The Trace type represents the control flow of executing a task monad. Its constructors corresponds to task operators. Function runTrace execute a task trace with a simple round-robin scheduler. Its helper function loop takes two arguments, an active task queue that are run in FIFO order, and an suspended task queue which will be resumed upon next event.

We can translate a task monad to its trace with little effort.

> runTask :: Monad m => TaskT e m a -> m ()
> runTask = runTrace . taskToTrace
> 
> taskToTrace :: Monad m => TaskT e m a -> m (Trace m e)
> taskToTrace = (`runContT` (\_ -> return RET))
> 
> exit     = ContT $ \_ -> return EXIT 
> yield    = ContT $ return . YIELD . ($())
> fork p   = ContT $ return . FORK (taskToTrace p) . ($())
> watch f  = ContT $ return . WATCH f 
> signal e = ContT $ return . SIGNAL e . ($())

Function taskToTrace converts a task monad to its trace by running it with a continuation function that returns RET. The other task operators are coded using continuation functions that return their respective Trace counterparts. Function runTask excutes a task monad in its base monad.

In less than 50 lines of code, we have implemented TaskT, a monad transformer that can be used to program event-driven applications with co-operative threads.

EDIT: As later pointed out by Gabriel “tekmo” Gonzalez on reddit, the only thing that the continuation transfomer does here is to get a syntax tree represented by Trace. Alternatively, we could have used a more direct approach by defining TaskT as a free monad transformer FreeT, or simply adding a Pure constructor to Trace and make it an instance of Monad.

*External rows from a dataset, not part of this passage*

Task: estimate the ML-r²SCAN result for tetragonal Si14SnTe (P4/mmm, No. 123).
Answer: resistivity times mean free path 42.1 ×10⁻¹⁶ Ω m²

Task: estimate the ML-r²SCAN result for tetragonal Mn14Zn5FeC2N3 (P4/mmm, No. 123).
Answer: resistivity times mean free path 26.7 ×10⁻¹⁶ Ω m²

Q: What does ML-r²SCAN give for triclinic La16MgCu2Ag2F (P-1, No. 2)?
A: The resistivity times mean free path is 31.5 ×10⁻¹⁶ Ω m².

Q: What does ML-r²SCAN give for tetragonal VSnZnAl (P4mm, No. 99)?
A: The resistivity times mean free path is 29.0 ×10⁻¹⁶ Ω m².

Q: What does ML-r²SCAN give for GaHf6Se3 (P21/m)?
A: The resistivity times mean free path is 33.1 ×10⁻¹⁶ Ω m².

Q: What does ML-r²SCAN give for monoclinic Ba3Sc10Ga4Cu2Ag (C2, No. 5)?
A: The resistivity times mean free path is 44.5 ×10⁻¹⁶ Ω m².

Task: estimate the ML-r2SCAN+rVV10 result for tetragonal VBi12Rh6Pb6 (I41/a, No. 88).
Answer: resistivity times mean free path 37.2 ×10⁻¹⁶ Ω m²

Q: What does ML-r2SCAN+rVV10 give for NbPTe3Se (P1)?
A: The resistivity times mean free path is 75 ×10⁻¹⁶ Ω m².

Q: What does ML-r²SCAN give for cubic ScHfCuRu (F-43m, No. 216)?
A: The resistivity times mean free path is 11.4 ×10⁻¹⁶ Ω m².

Q: What does ML-r²SCAN give for orthorhombic Sc4RuTc2 (Pbam, No. 55)?
A: The resistivity times mean free path is 16.0 ×10⁻¹⁶ Ω m².

Task: estimate the ML-r²SCAN result for CaInGa2 (Pnma).
Answer: resistivity times mean free path 24.5 ×10⁻¹⁶ Ω m²

Task: estimate the ML-r²SCAN result for Fe3Ge (Imm2).
Answer: resistivity times mean free path 10.7 ×10⁻¹⁶ Ω m²

Q: What does ML-r²SCAN give for orthorhombic Ni6FePt5 (Ibam, No. 72)?
A: The resistivity times mean free path is 9.7 ×10⁻¹⁶ Ω m².

Q: What does ML-r²SCAN give for hexagonal CaHf2Cd2Ge2Ir2Rh2 (P-62m, No. 189)?
A: The resistivity times mean free path is 19.6 ×10⁻¹⁶ Ω m².

Task: estimate the ML-r²SCAN result for monoclinic Zr2CoNi (P21/m, No. 11).
Answer: resistivity times mean free path 16.2 ×10⁻¹⁶ Ω m²

Q: What does ML-r²SCAN give for hexagonal Ba2CaGe6 (P6/mmm, No. 191)?
A: The resistivity times mean free path is 17.2 ×10⁻¹⁶ Ω m².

Interested readers may give these a try.

To use it with GLFW, we also need some helper functions to set up callbacks to deliver events to a task monad:

> data Event 
>   = MouseButtonEvent GLFW.MouseButton GLFW.KeyButtonState
>   | MousePosEvent GL.Position
>   | WindowRefreshEvent 
>   | WindowCloseEvent 
>   | WindowSizeEvent GL.Size
>   -- ... other event types not shown here for brevity
> 
> registerTaskCallbacks :: IO (M ())
> registerTaskCallbacks = do
>   q <- newMVar []
>   let enqueue x = modifyMVar_ q $ \l -> return (x:l)
>       dequeue = modifyMVar q $ \l -> return ([], l)
>   GLFW.windowCloseCallback   $= (enqueue WindowCloseEvent >> return True)
>   GLFW.windowSizeCallback    $= enqueue . WindowSizeEvent
>   GLFW.windowRefreshCallback $= enqueue WindowRefreshEvent
>   GLFW.mouseButtonCallback   $= \ b s -> enqueue (MouseButtonEvent b s)
>   GLFW.mousePosCallback      $= enqueue . MousePosEvent
>   -- ...
>   return (liftIO (GLFW.waitEvents >> dequeue) >>= mapM_ signal . reverse)

Function registerTaskCallbacks maintains an internal event queue to temporarily hold events received from the system. All callbacks are setup to put events into this queue. Finally it returns a task that will wait for next available events before signaling them to other tasks.

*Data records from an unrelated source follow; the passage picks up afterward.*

Predictions of a model fitted to DFT for known or invented materials (not simulated directly).

Compound, Symmetry, Functional, F_vib including zero-point energy at 100 K [meV/atom]
Ir3WO6(BO3), P63, ML-r²SCAN, 83.8
NiBi7, R-3m, ML-r²SCAN, -0.6
Ca3Be6Ge6Sb2O24, P-1, ML-r²SCAN, 81.9
MnNiGe8, Im-3m, ML-r²SCAN, 23.7
Ta2N, Pbcn, ML-r²SCAN, 50.7
SrCa2(SiO3)2F2, Cmcm, ML-r²SCAN, 73.3
Ba14Er5In7Ga3Ag7, P4/mmm, ML-r²SCAN, 2.3
SrCaOs7O18, P1, ML-r²SCAN, 67.3
Cs3K2Sb5Se10, P-1, ML-r²SCAN, 8.6
HgP3S3I2Cl4, P-4m2, ML-r²SCAN+rVV10, 29.0
SrLaV5Fe5O22, R32, ML-r²SCAN+U, 69.0
Ag2CdSnSe2S2, Fmm2, ML-r²SCAN+rVV10, 17.1
MnFeVO5, Pnma, ML-r²SCAN+U, 67.2
Na4Sc3BTe6O2, P-1, ML-r²SCAN, 31.9
Ba2CaS3, P63mc, ML-r²SCAN, 23.3
pyrochlore Dy2Ge2O7, -, ML-r²SCAN, 69.4
BaSrCeZrO6, P4mm, ML-r²SCAN, 45.6
Sr2VBiO6, P21/c, ML-r²SCAN+U, 50.3
BaSrHgSe3, P-4m2, ML-r²SCAN+rVV10, 9.5
KGdSe2O8, C2/c, ML-r²SCAN, 66.4
BaFe2O(BO3)2, R32, ML-r²SCAN, 85.4
Ru3Sb2, Cmcm, ML-r²SCAN, 24.4
MgAg3Ge2, R-3m, ML-r²SCAN, 13.6
CaLaAl3S7, P21, ML-r²SCAN, 42.1
Li5FeF8, Cmmm, ML-r²SCAN+U, 57.1
Ca4MgTe5, R-3m, ML-r²SCAN+rVV10, 17.2
La5Si3, P63/mcm, ML-r²SCAN, 14.9
Li2InAlS4, I-4, ML-r²SCAN, 46.0
Hf4BN3, R-3m, ML-r²SCAN, 59.1
Ag3PbF7, P-3, ML-r²SCAN, 27.7
TlAuCl4, C2/c, ML-r²SCAN+rVV10, 17.2
Nd2(SO4)3, C2/c, ML-r²SCAN, 90.7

We also need a few event predicates to use with watch.

> buttonPress, buttonRelease :: Event -> Maybe GLFW.MouseButton 
> buttonPress   (MouseButtonEvent b GLFW.Press)   = Just b
> buttonPress   _                                 = Nothing
> buttonRelease (MouseButtonEvent b GLFW.Release) = Just b
> buttonRelease _                                 = Nothing
> 
> onRefresh, onClose :: Event -> Maybe ()
> onRefresh WindowRefreshEvent = Just ()
> onRefresh _                  = Nothing
> onClose   WindowCloseEvent   = Just ()
> onClose   _                  = Nothing
> onSize   (WindowSizeEvent s) = Just s
> onSize    _                  = Nothing

And a helper function that loops over a task until an event predicate is satisfied.

> repeatUntil f m = loop
>   where loop = m >> watch Just >>= maybe loop return . f

Now we are ready to program the full application of line drawing. Instead of using IORefs, we store lines and dirty in a state monad.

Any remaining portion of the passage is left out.